Among the entries, find each line that includes the string "averaged" and list it.

(Data)

Computed values

ordered Mg<sub>0.8</sub>Cd<sub>0.2</sub>O in I4/m, B<sub>Cd</sub>, 1 in 4 by r²SCAN+D3(BJ) → substitution energy 1.10 eV
SnSb<sub>2</sub>S<sub>2</sub>Te<sub>2</sub> in R-3m by PET-OMat-S (machine-learned potential) → K<sub>0</sub> 50 GPa
Sb<sub>4</sub>Se<sub>3</sub>SI<sub>4</sub> in Pm by DFT (r2SCAN) → calculated bandgap energy 1.34 eV
Al<sub>2</sub>GaN<sub>3</sub> in P3m1, V<sub>N</sub><sup>×</sup> (next to 1 Al and 3 Ga), 24-atom cell by hybrid DFT (HSE06) → calculated maximum bandgap in the neighbourhood of the Fermi energy 2.018 eV, calculated occupied-unoccupied gap 0.000 eV [experiment: Al2GaN3 (alloy, P63mc): band gap = 4.87 eV (film, optical transmittance and reflectance)]
In4GaSb2As3 in Cm by PET-OMat-S (machine-learned potential) → arithmetic mean of the Voigt and Reuss shear moduli 23.74 GPa, isotropic Young's modulus in the Voigt–Reuss–Hill (VRH) scheme 60.51 GPa, maximum zone-centre phonon frequency ω<sub>max</sub> of the modelled cell 222.6 cm^-1, enthalpy of mixing ΔH<sub>mix</sub> from the Imm2 end members In<sub>4</sub>GaSb<sub>5</sub> and In<sub>4</sub>GaAs<sub>5</sub> 6.552 meV atom⁻¹, polycrystalline Poisson's ratio ν (Hill average) 0.275, Vickers hardness (empirical model) 3.584 GPa
GeBi<sub>2</sub>Te<sub>4</sub> in R3m by rev-vdW-DF2 → volume per atom 32.6 Å^3/atom [experiment: GeBi2Te4 (R-3m): volume = 29.61 Å³/atom (diffraction)]
MoSeTe in P-3m1 by r²SCAN+D3(BJ) → hole conductivity effective mass (directional harmonic mean) 1.137 mₑ
β-GaSe in P6<sub>3</sub>/mmc, Cl<sub>Se</sub>, under +2.4% of biaxial strain in the (0001) plane, 1 in 16 by hybrid DFT (HSE06) → calculated maximum bandgap in the neighbourhood of the Fermi energy 0.744 eV, calculated occupied-unoccupied gap 0.000 eV [experiment: undoped GaSe (P63/mmc): band gap = 1.92 eV (powder, diffuse reflectance)]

manganese at the Σ17 (530)[001] symmetric tilt boundary of bcc Mo, most open Mo substitutional site, solute coverage 1/0.87 nm⁻² by r²SCAN (remark: this method missed its lab check) => segregation energy ΔE_seg from a bulk Mo substitutional site (negative if bound) -0.06 eV
N-precovered Ru(0001) (3.9 N per nm²) with adsorbed CH₃CC, 1.02 nm² surface supercell by r²SCAN+rVV10//rev-vdW-DF2 (remark: the same calculation in rev-vdW-DF2 missed its lab check on clean surfaces; the search may have missed a lower arrangement of the layer) => ΔEf [CH₄(g)/H₂(g) reference] 3.14 eV, change in adsorption energy relative to the clean surface (positive = weaker binding) 0.69 eV
the reaction AlCl* → Al* + Cl* on W(110) by optB88-vdW//rev-vdW-DF2 (remark: the same calculation in rev-vdW-DF2 missed its lab check; DFT didn't follow the whole path) => ETS − EIS, with the adsorbed reactant as initial state 0.47 eV, transition-state energy relative to the gas-phase reactant -2.28 eV
amorphous InGaZnO4, Zn atom (neighbours O at 1.89, 1.94 and 2.08 Å; H at 1.66 Å; nearest metal Zn at 2.98 Å; 1.66 Å from the defect) at an O vacancy holding one H (charge -1; as H on metal; the missing O was bonded to 1 In and 3 Zn; nearest metals Zn at 1.7 Å, Zn at 1.9 Å, Zn at 2.6 Å, In at 3.1 Å and Ga at 3.3 Å) by r²SCAN (remark: not checked against measurements; a learned potential made the glass; metals trap two of the electrons, and in HSE06 such forms are almost never as stable as charge +1; without the cell's charged background, about 0.2 eV higher per unit of positive charge; with the core hole its sign may differ) => initial-state Zn 1s core-level shift (CLS) from the mean Zn binding energy in the defect-free film 0.30 eV, initial-state Zn 1s core-level shift (CLS) from the same atom's binding energy in the pristine structure 0.73 eV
[DFT-PBEsol] CsRbAgAsCl6 in F-43m, on the lattice of CsRbAgSbCl6: directionally averaged hole effective mass (harmonic mean) = 0.428 m_e
[DFT (LDA)] Al4Ga3As7 in R3m, +1.5% shear strain between [1-100] and [0001]: directionally averaged hole effective mass (harmonic mean) = 0.124 m_e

(End Data)

_Written reply_.
[DFT-PBEsol] CsRbAgAsCl6 in F-43m, on the lattice of CsRbAgSbCl6: directionally averaged hole effective mass (harmonic mean) = 0.428 m_e
[DFT (LDA)] Al4Ga3As7 in R3m, +1.5% shear strain between [1-100] and [0001]: directionally averaged hole effective mass (harmonic mean) = 0.124 m_e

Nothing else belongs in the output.